Automatic Analysis of Speech Prosody in Dutch

TitleAutomatic Analysis of Speech Prosody in Dutch
Publication TypePresentation
Year of Publication2020
Conference NameMiddag van de Fonetiek
AuthorsHu, Na, Berit Janssen, Judith Hanssen, Carlos Gussenhoven, and Aoju Chen
PublisherNederlandse Vereniging voor Fonetische Wetenschappen
Conference Locationonline

In this talk we present the first publicly available tool for automatic analysis of speech prosody (AASP) in Dutch. Incorporating the state-of-the-art analytical frameworks, AASP enables users to analyze prosody from two different theoretical perspectives. Structurally, AASP analyzes prosody in terms of prosodic events within the auto-segmental metrical framework, hypothesizing prosodic labels in accordance with Transcription of Dutch Intonation (ToDI).
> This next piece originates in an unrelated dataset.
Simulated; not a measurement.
{"formula": "Rb2Tl2CdBr6", "space_group": "C2/m", "property": "orbital make-up of the electronic states", "method": {"name": "r²SCAN+rVV10, with Löwdin's projections of the states", "program": "our DFT code", "known_error": "In our tests on 61 crystals, our DFT code and VASP agreed within 0.05 eV on a centre and 1 point on a share nine times in ten, but another choice of orbitals often changes a share by 10 to 60% of itself, and typically moves a centre by 0.1 eV, or by 0.3 for an early metal's d and 0.7 for a metal's p."}, "notes": ["Our DFT code projects the states on free atoms' orbitals, made orthogonal by Löwdin's method, and our own script averages over energy, so counts and shares are approximate.", "A shell's centre is the mean energy of the middle 80% of its filled states, over all its element's atoms, and its marks are the means around their 10% and 90% points. Its count includes its share of the bonds, so a formally empty shell has one too.", "In our tests against measurement (in arXiv:1505.05245 and arXiv:2007.11150), r²SCAN put the d states of Zn and Cd 1.6 to 3.2 eV too high.", "Energies are from the valence-band top, and states are counted down to −17 eV. A shell may have gaps between its marks, so its centre is a mean and needn't be a level. Weight in a distant band can pull a mark far out, and the centre too.", "The shares of the highest filled and the lowest empty state are means over any states that are degenerate with them. Those within 0.3 eV can differ, since a flatter band nearby can outweigh that state.", "These states are calculated without spin–orbit coupling, which would split Br 4p, Rb 4p and Tl 6p.", "The remaining notes are on the crystal's structure and ground state.", "Without spin–orbit coupling, the gap in r²SCAN+rVV10 of a halide of Tl or Pb is typically about 10% too narrow.", "With spin–orbit coupling a gap in r²SCAN+rVV10 is usually too narrow, so it needn't be nearer the real one than the gap without."], "caution": "Some of these results are doubtful; see the notes after them.", "structure": {"cell": {"a": 8.452, "b": 13.449, "c": 7.582, "beta": 110.38}, "sites": [["Rb", "4g", 0, 0.3431, 0], ["Tl", "4h", 0, 0.1848, 0.5], ["Cd", "2a", 0, 0, 0], ["Br", "4i", 0.1867, 0, 0.7584], ["Br", "8j", 0.2175, 0.1443, 0.2269]], "relaxed_in": "r²SCAN+rVV10", "starting_structure": "a calculated one from the Alexandria database"}, "values": {"filled_shells": {"Rb 4p": {"electrons_per_atom": 6.0, "centre_eV": -9.7, "lower_mark_eV": -9.8, "upper_mark_eV": -9.6}, "Tl 6s": {"electrons_per_atom": 1.9, "centre_eV": -3.57, "lower_mark_eV": -4.6, "upper_mark_eV": -0.3}, "Tl 6p": {"electrons_per_atom": 0.8, "centre_eV": null, "lower_mark_eV": null, "upper_mark_eV": -1.2}, "Cd 4d": {"electrons_per_atom": 10.0, "centre_eV": -7.4, "lower_mark_eV": -7.5, "upper_mark_eV": -7.3}, "Br 4p": {"electrons_per_atom": 5.6, "centre_eV": -1.52, "lower_mark_eV": -3.1, "upper_mark_eV": -0.7}}, "shares_within_0.3_eV_of_the_valence_band_top_percent": {"Br 4p": 74, "Tl 6s": 23, "Cd 4d": 1, "Tl 6p": 1, "the rest": 1}, "shares_within_0.3_eV_of_the_conduction_band_bottom_percent": {"Tl 6p": 35, "Br 4p": 16, "Tl 6s": 1, "the rest": 49}, "shares_of_the_highest_filled_state_percent": {"Br 4p": 74, "Tl 6s": 24, "Cd 4d": 1, "the rest": 1}, "shares_of_the_lowest_empty_state_percent": {"Tl 6p": 40, "Br 4p": 12, "the rest": 48}}, "ground_state": {"method": "r²SCAN+rVV10", "program": "our DFT code", "energy_above_hull_meV_per_atom": 62, "magnetic_order": "none"}, "notes_on_the_results": {"notes": ["Part of Tl 6p lies far down, among the s bands, which pull its lower mark down to −13.9 eV, and can pull its centre too, which comes out at −3.95 eV, so neither is given as a value.", "The highest energy at which Rb 4p holds most of the states is −9.60 eV, and the next band begins 2.10 eV above that.", "The rest of the states lies in shells that aren't named, such as most elements' outer s, or in no orbital, as between the atoms. At the conduction-band bottom it is so large that the named shells are a poor description. Most metals' empty p shells aren't projected on, so their neighbours' counts and shares take in part of that weight."]}, "run_times": {"this_property": ["Our DFT code, r²SCAN+rVV10 single point with density of states (11 atoms, 4×4×4 k-mesh, 8×8×8 k-mesh for the density of states): 30 s on 16 vCPUs (Intel Xeon)."]}}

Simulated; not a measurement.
{"formula": "VMnRh2", "space_group": "P4/mmm", "property": "relaxed structure and formation energy", "method": {"name": "r²SCAN", "program": "dft", "known_error": "On magnetic metals in our tests, it missed measured formation enthalpies by 0.08 eV per atom and volumes by 2% on average. Its competing phases and elements may have used any of our builds. Put on one zero, their energies agreed within 0.13 meV per atom in nine of ten, but about one magnetic run in fifty ended in another state."}, "notes": ["A learned potential took the relaxation's first steps, and DFT finished it. No distortion of lower symmetry was looked for, except any that an order of spins or orbitals brings, so the crystal may be unstable against one.", "The hull is built from a list of measured and predicted phases of these elements, in the same method. Most of those were relaxed by a learned potential and then loosely by DFT, which in a few left the potential's cell as it was.", "In our tests the cohesive energies of 22 transition metals missed by 0.4 eV per atom on average, and a compound carries its elements' errors in proportion.", "The states at the Fermi level are averaged over about 0.1 eV.", "The formation energy is relative to bcc V, antiferromagnetic δ-Mn (lower in r²SCAN than its usual form) and fcc Rh.", "Our list of phases has no other structure of this formula, so none was compared.", "r²SCAN can give a metal moments that are too large, or that the real one lacks, and can choose the wrong order."], "structure": {"cell": {"a": 3.91, "c": 3.568}, "sites": [["V", "1a", 0, 0, 0], ["Mn", "1c", 0.5, 0.5, 0], ["Rh", "2e", 0, 0.5, 0.5]], "relaxed_in": "r²SCAN", "before_relaxation": {"source": "a calculated one from the Open Quantum Materials Database", "space_group": "P4/mmm", "cell": {"a": 3.834, "c": 3.636}, "sites": [["V", "1a", 0, 0, 0], ["Mn", "1c", 0.5, 0.5, 0], ["Rh", "2e", 0, 0.5, 0.5]]}}, "values": {"formation_energy_eV_per_atom": -0.405, "energy_above_hull_meV_per_atom": 60, "cohesive_energy_eV_per_atom": 5.1, "band_gap_eV": 0.0, "states_at_fermi_level_per_eV_per_atom": 1.09, "unenhanced_sommerfeld_coefficient_mJ_per_K2_per_mol_of_atoms": 2.58, "density_g_per_cm3": 9.49, "volume_Å3_per_atom": 13.64, "magnetic_order": "ferrimagnetic", "kind_of_order_is_decided_in_this_method": true, "net_moment_μB_per_formula_unit": 2.57, "dimensions_of_bonding": 3, "is_polar": false, "nearest_neighbours_Å": {"Mn–Rh": 2.65, "V–Rh": 2.65}, "neighbours": {"V": "8 Rh at 2.65 Å and 4 Mn at 2.76 Å [cuboctahedron]", "Mn": "8 Rh at 2.65 Å and 4 V at 2.76 Å [cuboctahedron]", "Rh": "4 V at 2.65 Å, 4 Mn at 2.65 Å and 4 Rh at 2.76 Å [cuboctahedron]"}, "shortest_distances_of_other_pairs_Å": {"V–V": 3.57, "Mn–Mn": 3.57}, "lowest_mixture_of_other_formulas": [{"formula": "VMn3Rh4", "space_group": "Cmcm", "share_of_atoms": 0.667, "formation_energy_eV_per_atom": -0.476, "structure_is_from": "our own calculations"}, {"formula": "VRh", "space_group": "Cmmm", "share_of_atoms": 0.333, "formation_energy_eV_per_atom": -0.442, "structure_is_from": "the Materials Project"}], "energy_above_that_mixture_meV_per_atom": 60}, "run_times": {"relaxation_and_ground_state": ["The learned potential PET-OMat, first guess at the structure, which DFT may not use (4 atoms): 8 s on 4 vCPUs (AMD EPYC).", "r²SCAN single point (4 atoms, 180 k-points, spin-polarised): 10 s on 4 vCPUs (AMD EPYC).", "r²SCAN relaxation (4 atoms, 686 k-points, spin-polarised, 6 steps): 14 s on 4 vCPUs (AMD EPYC).", "r²SCAN relaxation, 2 runs (spin-polarised): 16 s (8 atoms, 7×7×7 k-mesh, 6 steps) and 19 s (4 atoms, 3,744 k-points, 4 steps) on 16 vCPUs (AMD EPYC).", "r²SCAN single point, 11 runs (spin-polarised, light settings): from 9 s (4 atoms, 784 k-points) to 48 s (16 atoms, 200 k-points) on 4 vCPUs (AMD EPYC), summing to 3.4 min.", "r²SCAN single point (8 atoms, 10×10×10 k-mesh, spin-polarised): 16 s on 16 vCPUs (AMD EPYC).", "r²SCAN single point with band energies (4 atoms, 3,744 k-points, bands at 354 k-points, spin-polarised): 7 s on 16 vCPUs (AMD EPYC).", "Together these used 31 vCPU-minutes."]}}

Holistically, by means of the Functional Principal Component Analysis (FPCA) AASP generates mathematical functions that capture changes in the shape of a pitch contour. Regarding ToDI, AASP performs four tasks including pitch accent detection, pitch accent classification, prosodic boundary detection, and prosodic boundary tone classification. Using SVM, AASP performs with accuracy comparable to similar tools for other languages for pitch accent detection, prosodic boundary detection, and prosodic boundary tone classification. Notably, we have found that by combining functional features extracted from FPCA with conventional acoustic features, AASP can attain a higher accuracy for pitch accent classification (76.87%) than AuToBI for English using conventional acoustic features (71.6%). Regarding FPCA, AASP outputs the weights of principal components that capture core variations in the shape of pitch contours in a .csv file, which can be directly used for further statistical analysis.
Published as a Docker container, AASP can be set up on various operating systems in only two steps. Moreover, the tool is accessed through a graphic user interface, making it accessible to users with limited programming skills. It has also the potential to be adapted for prosodic analysis in other languages.